According to the changelog for version 2.2, which field was dropped from the syllabi data frame?

Text block
=====

Changelog¶
Changes in 2.2¶
Syllabi data frame¶
Introduce ~1.8 million more syllabi to the underlying dataset.
Update the syllabus, field and date classifiers for performance improvements.
Reorganize the syllabi schema into a series of nested groups based on the matching and classification routines run over the syllabi. Fields directly related to the “raw” syllabus, like syllabus_probability, are available at the top level. Then there are the following groups:
The date group contains output from the OS date classifier.
The field group contains output from the OS academic field classifier.
The institution group contains output from the OS institution matcher.
The extracted_metadata group contains sub-groups representing output from several OS course classifiers. Current sub-groups are code, title, date and description.
Drop the field_score field. The OS academic field classifier no longer provides meaningful or reliable output for this field.
Update institutions:
Update all data sources to recent (2018 or 2019) versions.

=====

Data shown
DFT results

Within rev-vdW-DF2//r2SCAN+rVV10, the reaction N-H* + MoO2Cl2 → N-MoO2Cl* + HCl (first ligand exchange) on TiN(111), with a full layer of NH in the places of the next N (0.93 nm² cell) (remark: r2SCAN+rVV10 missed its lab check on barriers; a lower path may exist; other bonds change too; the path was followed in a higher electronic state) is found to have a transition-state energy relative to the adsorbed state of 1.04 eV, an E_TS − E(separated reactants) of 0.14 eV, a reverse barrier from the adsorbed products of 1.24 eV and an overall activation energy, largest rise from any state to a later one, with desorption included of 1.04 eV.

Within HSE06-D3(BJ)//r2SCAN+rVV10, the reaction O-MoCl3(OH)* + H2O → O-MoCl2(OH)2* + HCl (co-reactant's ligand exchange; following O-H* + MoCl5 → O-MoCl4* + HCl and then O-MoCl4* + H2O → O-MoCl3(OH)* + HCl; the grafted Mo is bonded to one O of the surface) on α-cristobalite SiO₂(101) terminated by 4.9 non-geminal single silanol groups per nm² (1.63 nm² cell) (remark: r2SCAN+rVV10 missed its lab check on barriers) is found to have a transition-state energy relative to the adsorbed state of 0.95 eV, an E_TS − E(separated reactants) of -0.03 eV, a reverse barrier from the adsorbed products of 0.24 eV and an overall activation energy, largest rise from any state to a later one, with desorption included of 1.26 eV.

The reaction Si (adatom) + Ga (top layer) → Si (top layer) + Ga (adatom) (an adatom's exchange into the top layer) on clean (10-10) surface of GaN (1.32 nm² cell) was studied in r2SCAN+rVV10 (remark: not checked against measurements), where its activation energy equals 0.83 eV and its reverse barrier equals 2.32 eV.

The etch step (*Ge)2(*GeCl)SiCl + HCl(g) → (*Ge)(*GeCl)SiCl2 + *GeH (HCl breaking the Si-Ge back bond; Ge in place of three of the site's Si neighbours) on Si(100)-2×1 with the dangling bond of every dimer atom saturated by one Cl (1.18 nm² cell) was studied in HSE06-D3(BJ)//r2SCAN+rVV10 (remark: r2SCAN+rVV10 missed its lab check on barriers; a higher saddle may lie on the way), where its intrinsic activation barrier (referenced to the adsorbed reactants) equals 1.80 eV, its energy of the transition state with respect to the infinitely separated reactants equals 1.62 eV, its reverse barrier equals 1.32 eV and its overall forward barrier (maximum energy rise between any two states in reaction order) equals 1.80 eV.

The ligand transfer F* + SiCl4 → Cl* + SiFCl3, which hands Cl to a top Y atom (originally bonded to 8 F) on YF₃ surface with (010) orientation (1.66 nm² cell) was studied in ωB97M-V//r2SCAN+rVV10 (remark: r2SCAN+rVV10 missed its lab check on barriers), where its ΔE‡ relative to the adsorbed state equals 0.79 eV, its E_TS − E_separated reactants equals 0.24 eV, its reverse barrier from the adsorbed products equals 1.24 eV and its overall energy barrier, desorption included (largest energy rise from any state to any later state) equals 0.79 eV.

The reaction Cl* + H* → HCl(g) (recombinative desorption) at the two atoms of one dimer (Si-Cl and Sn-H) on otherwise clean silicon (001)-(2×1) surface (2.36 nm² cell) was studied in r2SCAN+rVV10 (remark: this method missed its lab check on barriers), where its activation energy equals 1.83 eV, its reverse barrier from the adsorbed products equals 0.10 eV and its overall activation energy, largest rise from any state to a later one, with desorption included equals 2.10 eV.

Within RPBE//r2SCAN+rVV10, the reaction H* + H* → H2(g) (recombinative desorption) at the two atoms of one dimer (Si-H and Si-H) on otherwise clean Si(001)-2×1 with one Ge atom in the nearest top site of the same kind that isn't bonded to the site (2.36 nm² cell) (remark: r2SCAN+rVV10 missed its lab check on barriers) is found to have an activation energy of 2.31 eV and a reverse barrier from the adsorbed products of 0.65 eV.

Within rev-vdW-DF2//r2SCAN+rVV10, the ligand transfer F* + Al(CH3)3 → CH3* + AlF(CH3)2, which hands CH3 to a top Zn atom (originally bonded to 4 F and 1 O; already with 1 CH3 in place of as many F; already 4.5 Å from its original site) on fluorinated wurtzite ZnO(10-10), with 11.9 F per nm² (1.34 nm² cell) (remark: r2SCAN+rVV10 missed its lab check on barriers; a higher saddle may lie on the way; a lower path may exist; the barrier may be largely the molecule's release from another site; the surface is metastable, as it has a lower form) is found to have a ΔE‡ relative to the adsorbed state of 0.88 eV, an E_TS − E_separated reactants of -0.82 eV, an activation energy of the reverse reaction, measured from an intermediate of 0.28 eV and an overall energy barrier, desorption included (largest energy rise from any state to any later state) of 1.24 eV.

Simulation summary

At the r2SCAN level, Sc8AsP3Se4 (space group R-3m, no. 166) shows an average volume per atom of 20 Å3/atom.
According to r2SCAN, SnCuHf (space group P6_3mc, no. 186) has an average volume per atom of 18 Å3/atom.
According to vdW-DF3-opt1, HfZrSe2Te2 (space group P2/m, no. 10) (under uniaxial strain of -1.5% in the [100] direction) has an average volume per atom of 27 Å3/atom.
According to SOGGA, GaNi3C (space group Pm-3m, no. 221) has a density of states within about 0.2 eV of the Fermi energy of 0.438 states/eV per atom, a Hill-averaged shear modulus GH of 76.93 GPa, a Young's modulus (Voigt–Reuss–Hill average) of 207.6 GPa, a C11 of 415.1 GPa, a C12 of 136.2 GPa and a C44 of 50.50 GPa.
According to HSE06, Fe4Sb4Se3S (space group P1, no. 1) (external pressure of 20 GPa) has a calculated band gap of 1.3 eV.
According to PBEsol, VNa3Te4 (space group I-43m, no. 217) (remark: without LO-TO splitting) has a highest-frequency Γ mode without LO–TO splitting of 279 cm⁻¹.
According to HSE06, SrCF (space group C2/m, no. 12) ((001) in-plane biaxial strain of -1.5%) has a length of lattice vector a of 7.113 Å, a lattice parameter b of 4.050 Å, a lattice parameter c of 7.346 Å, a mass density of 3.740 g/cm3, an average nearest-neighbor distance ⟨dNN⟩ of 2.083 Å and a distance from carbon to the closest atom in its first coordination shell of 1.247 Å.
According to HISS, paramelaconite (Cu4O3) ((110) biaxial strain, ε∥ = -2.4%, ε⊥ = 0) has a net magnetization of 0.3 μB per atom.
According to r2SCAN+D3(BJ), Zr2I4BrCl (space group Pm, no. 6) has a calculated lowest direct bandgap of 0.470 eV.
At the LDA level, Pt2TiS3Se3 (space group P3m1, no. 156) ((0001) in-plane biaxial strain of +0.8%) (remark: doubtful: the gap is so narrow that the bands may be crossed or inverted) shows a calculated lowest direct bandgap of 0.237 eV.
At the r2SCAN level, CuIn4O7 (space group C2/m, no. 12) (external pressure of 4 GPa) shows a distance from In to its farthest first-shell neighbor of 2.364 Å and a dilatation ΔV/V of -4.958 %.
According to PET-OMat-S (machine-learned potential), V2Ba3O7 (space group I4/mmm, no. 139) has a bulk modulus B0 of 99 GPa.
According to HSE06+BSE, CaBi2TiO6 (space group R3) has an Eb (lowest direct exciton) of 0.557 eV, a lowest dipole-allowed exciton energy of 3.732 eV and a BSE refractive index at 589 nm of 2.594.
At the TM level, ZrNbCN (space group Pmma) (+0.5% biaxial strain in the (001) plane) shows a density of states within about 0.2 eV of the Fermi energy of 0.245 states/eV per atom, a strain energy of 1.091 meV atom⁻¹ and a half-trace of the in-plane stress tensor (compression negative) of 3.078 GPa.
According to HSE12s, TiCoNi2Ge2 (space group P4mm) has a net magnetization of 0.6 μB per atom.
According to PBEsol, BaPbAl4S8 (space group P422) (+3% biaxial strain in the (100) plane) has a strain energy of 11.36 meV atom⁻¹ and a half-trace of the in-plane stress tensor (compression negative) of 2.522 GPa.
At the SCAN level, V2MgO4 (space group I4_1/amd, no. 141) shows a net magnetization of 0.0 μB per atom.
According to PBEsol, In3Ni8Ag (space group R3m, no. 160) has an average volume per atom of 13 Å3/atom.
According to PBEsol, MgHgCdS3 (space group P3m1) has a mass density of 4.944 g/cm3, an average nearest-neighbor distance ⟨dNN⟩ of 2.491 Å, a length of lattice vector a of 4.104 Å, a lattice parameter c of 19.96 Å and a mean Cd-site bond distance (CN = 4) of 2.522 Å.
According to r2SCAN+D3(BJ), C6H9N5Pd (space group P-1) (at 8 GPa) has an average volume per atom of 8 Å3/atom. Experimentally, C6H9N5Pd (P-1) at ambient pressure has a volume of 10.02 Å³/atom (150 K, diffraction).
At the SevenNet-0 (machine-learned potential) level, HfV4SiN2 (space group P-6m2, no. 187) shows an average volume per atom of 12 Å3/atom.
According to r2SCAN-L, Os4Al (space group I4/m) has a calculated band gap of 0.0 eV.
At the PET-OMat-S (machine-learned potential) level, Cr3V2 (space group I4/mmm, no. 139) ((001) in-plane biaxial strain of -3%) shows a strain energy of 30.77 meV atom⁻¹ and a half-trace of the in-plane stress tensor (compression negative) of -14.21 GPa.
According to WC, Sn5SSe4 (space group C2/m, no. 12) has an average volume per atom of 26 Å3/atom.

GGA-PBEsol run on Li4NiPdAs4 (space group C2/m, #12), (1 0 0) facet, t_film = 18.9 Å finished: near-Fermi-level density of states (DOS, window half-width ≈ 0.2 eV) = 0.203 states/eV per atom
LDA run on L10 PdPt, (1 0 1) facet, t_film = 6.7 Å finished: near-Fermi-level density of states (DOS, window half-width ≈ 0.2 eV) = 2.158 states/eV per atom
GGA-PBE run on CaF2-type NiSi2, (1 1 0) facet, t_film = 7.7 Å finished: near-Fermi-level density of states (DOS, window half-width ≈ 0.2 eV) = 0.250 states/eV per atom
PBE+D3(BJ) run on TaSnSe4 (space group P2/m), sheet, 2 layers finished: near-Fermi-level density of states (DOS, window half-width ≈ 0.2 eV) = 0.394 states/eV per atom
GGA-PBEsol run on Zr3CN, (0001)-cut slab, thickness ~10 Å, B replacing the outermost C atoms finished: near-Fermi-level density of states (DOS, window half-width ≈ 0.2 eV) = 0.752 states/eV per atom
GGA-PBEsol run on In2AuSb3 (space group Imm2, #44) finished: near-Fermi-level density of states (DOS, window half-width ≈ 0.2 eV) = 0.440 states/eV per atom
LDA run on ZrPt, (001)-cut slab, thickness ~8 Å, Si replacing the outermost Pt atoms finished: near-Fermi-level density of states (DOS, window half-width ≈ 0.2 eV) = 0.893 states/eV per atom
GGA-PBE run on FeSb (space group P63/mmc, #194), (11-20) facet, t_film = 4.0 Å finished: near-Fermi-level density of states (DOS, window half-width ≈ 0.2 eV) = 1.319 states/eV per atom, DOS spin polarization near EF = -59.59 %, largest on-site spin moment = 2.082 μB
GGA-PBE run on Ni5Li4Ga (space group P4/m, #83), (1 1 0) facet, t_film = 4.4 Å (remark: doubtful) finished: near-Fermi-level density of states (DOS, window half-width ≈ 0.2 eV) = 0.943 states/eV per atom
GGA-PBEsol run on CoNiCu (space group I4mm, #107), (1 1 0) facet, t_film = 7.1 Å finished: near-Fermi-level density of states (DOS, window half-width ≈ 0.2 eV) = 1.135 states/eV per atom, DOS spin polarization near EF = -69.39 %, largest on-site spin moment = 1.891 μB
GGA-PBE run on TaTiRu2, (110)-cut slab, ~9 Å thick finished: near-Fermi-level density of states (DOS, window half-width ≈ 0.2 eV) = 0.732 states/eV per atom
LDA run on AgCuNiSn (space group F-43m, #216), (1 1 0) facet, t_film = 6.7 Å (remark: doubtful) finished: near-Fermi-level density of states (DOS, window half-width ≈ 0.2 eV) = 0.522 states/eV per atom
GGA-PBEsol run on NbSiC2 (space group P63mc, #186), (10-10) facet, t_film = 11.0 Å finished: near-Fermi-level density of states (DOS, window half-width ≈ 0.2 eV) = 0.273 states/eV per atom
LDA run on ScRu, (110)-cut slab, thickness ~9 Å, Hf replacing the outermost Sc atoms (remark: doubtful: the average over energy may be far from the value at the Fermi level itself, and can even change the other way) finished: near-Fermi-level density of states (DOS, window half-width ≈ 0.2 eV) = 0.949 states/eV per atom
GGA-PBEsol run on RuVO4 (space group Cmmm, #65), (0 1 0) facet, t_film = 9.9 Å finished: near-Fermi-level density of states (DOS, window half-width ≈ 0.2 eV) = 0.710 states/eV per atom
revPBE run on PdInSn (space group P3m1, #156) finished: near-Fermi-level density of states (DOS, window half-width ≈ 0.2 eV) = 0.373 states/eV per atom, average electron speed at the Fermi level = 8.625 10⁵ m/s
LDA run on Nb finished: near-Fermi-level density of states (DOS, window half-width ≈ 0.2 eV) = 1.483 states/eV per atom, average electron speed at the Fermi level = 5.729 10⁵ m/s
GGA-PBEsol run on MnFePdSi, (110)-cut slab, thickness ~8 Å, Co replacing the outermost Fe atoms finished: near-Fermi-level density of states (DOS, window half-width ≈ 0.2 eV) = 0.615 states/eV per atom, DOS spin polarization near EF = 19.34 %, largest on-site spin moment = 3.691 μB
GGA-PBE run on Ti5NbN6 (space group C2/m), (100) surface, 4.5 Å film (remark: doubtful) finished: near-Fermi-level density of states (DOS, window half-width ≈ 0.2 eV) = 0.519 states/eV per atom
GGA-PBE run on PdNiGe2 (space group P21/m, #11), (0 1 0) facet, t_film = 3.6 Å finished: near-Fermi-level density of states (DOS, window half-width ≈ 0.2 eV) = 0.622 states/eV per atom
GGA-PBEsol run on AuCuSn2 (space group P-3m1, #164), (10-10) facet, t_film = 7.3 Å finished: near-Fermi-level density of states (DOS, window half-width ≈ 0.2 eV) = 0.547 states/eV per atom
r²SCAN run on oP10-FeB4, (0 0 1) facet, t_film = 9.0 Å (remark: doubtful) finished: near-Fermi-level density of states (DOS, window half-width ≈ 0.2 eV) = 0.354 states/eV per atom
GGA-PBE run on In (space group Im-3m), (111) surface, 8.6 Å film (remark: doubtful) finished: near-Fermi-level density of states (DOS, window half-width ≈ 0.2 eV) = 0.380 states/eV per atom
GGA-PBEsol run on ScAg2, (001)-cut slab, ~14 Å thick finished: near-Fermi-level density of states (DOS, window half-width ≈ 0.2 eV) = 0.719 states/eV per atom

=====

Reply
The field_score field.